Drilling is the process of creating cylindrical holes in a workpiece by using multi-point drill bits. CNC drilling can produce vertically aligned holes with diameters equal to that of the bit used, but angular drillings are also possible through specialized machine configurations and devices. Milling is a machining technique in which rotating multipoint cutting tools remove material from the workpiece. In CNC milling, there are two ways to feed the machine: either by feeding it in the same direction as that of the tool’s rotation or opposite to its rotational movement. The process can cut shallow, flat surfaces, and flat-bottomed cavities into the workpiece, also known as face milling. It can also perform peripheral milling in which it cuts deep cavities, such as slots or threads in the part.
Turning employs single point cutting tools as part of a machining process that is used to remove material from the rotating workpiece. In CNC turning, the machine—typically a CNC lathe machine—feeds the cutting tool in a linear motion along the surface of rotation on top of it removing any excess until desired dimensions are reached. Operational capabilities of the turning process include boring, facing, grooving, and thread cutting. Lastly, Routing is used for the precision cutting of various materials such as wood, composites, aluminum, steel, and plastics. This process is often used when creating joinery such as mortises or tenons due to its ability to create extremely accurate cut lines time after time.
We hold two YCM 4 Axis CNC machines- YCM NXV 1020AM and the YCM NXV 1020A. Founded in 1954 in Taiwan, YCM (Yeong Chin Machinery Industries Co. Ltd.) specializes in machine tool manufacturing. YCM machine tools have been recognized worldwide for superior precision, outstanding rigidity, and exceptional reliability. Today there are more than 70 makes and models fulfilling the industry’s diverse requirements. With nearly 70 years of machine tool manufacturing experience, YCM has established a strong foundation in the field of machinery.

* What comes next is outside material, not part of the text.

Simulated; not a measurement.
{"formula": "Hf2Cr3Co", "space_group": "C2/m", "property": "orbital make-up of the electronic states", "method": {"name": "r²SCAN, with Löwdin's projections of the states", "program": "our DFT code", "known_error": "In our tests on 61 crystals, our DFT code and VASP agreed within 0.05 eV on a centre and 1 point on a share nine times in ten, but another choice of orbitals often changes a share by 10 to 60% of itself, and typically moves a centre by 0.1 eV, or by 0.3 for an early metal's d and 0.7 for a metal's p."}, "notes": ["Our DFT code projects the states on free atoms' orbitals, made orthogonal by Löwdin's method, and our own script averages over energy, so counts and shares are approximate.", "A shell's centre is the mean energy of the middle 80% of its filled states, over all its element's atoms, and its marks are the means around their 10% and 90% points. Its count includes its share of the bonds, so a formally empty shell has one too.", "Energies are from the Fermi level, and states are counted down to −12 eV, or −17 for Hf 5d and Cr 3d. A shell may have gaps between its marks, so its centre is a mean and needn't be a level. Weight in a distant band can pull a mark far out, and the centre too.", "Densities of states are of both spins, and are converged to about 5%, except beside narrow peaks and in dips. Those at the Fermi level are averaged over about 0.1 eV, so beside a steep edge they take in its tail.", "The rest of the states lies in shells that aren't named, such as most elements' outer s, or in no orbital, as between the atoms. Most metals' empty p shells aren't projected on, so their neighbours' counts and shares take in part of that weight.", "These states are calculated without spin–orbit coupling, which would split Hf 5d.", "The remaining notes are on the crystal's structure and ground state.", "r²SCAN puts the magnetic metals Cr, Fe and Co too low in energy beside many of their compounds, so one that has been made can seem unstable, most of all where that element is among its competing phases.", "r²SCAN can give a metal moments that are too large, or that the real one lacks, and can choose the wrong order."], "values": {"filled_shells": {"Hf 5d": {"electrons_per_atom": 3.1, "centre_eV": -2.03, "lower_mark_eV": -4.1, "upper_mark_eV": -0.5}, "Cr 3d": {"electrons_per_atom": 5.1, "centre_eV": -1.98, "lower_mark_eV": -3.7, "upper_mark_eV": -0.6}, "Co 3d": {"electrons_per_atom": 7.8, "centre_eV": -2.17, "lower_mark_eV": -3.6, "upper_mark_eV": -0.9}}, "states_at_the_fermi_level_per_eV_per_atom": 0.69, "mean_states_per_eV_per_atom_in_ranges_from_the_fermi_level": {"−1.5 to 0 eV": 1.2, "−0.3 to 0 eV": 0.59, "0 to 0.3 eV": 0.86, "0 to 1.5 eV": 0.94}, "shares_at_the_fermi_level_percent": {"Cr 3d": 49, "Hf 5d": 25, "Co 3d": 14, "the rest": 12}, "states_at_the_fermi_level_per_eV_per_atom_of_its_element": {"Hf 5d": 0.52, "Cr 3d": 0.68, "Co 3d": 0.6}}, "structure": {"cell": {"a": 8.332, "b": 5.23, "c": 5.034, "beta": 123.98}, "sites": [["Hf", "4i", 0.3712, 0, 0.6234], ["Cr", "2a", 0, 0, 0], ["Cr", "4e", 0.25, 0.25, 0], ["Co", "2c", 0, 0, 0.5]], "relaxed_in": "r²SCAN", "starting_structure": "a calculated one from the Alexandria database"}, "ground_state": {"method": "r²SCAN", "program": "our DFT code", "energy_above_hull_meV_per_atom": 128, "magnetic_order": "ferrimagnetic"}, "notes_on_the_results": {"notes": ["Within 1.5 eV of the Fermi level the density of states, per eV and atom and averaged over about 0.1 eV, is highest (1.68) at −1.20 eV. Within 1.5 eV of the Fermi level it is lowest (0.58) at −0.20 eV.", "The remaining notes are on the crystal's structure and ground state.", "The crystal's relaxation began in space group R-3m with 6 atoms in the primitive cell, and didn't keep that symmetry."]}, "run_times": {"this_property": ["Our DFT code, r²SCAN single point with density of states (6 atoms, 9×9×9 k-mesh, 16×16×16 k-mesh for the density of states, spin-polarised): 94 s on 16 vCPUs (AMD EPYC)."]}}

The CNC machining process works with a huge range of materials, including metals, plastics, and wood. Metals would include Aluminum, which is a hugely popular metal for use in CNC machining because of its excellent strength-to-weight ratio and high recyclability, or steel, which is commonly used in CNC machining because it’s tough and durable. Plastics would include ABS, Polycarbonate, PEEK, and many more. On the other hand, when it comes to woods that are suitable for CNC machining, hardwoods tend to work better than softwoods. Woods like maple, walnut, cherry, pear all have excellent internal cohesiveness across the grain and a solid even consistency.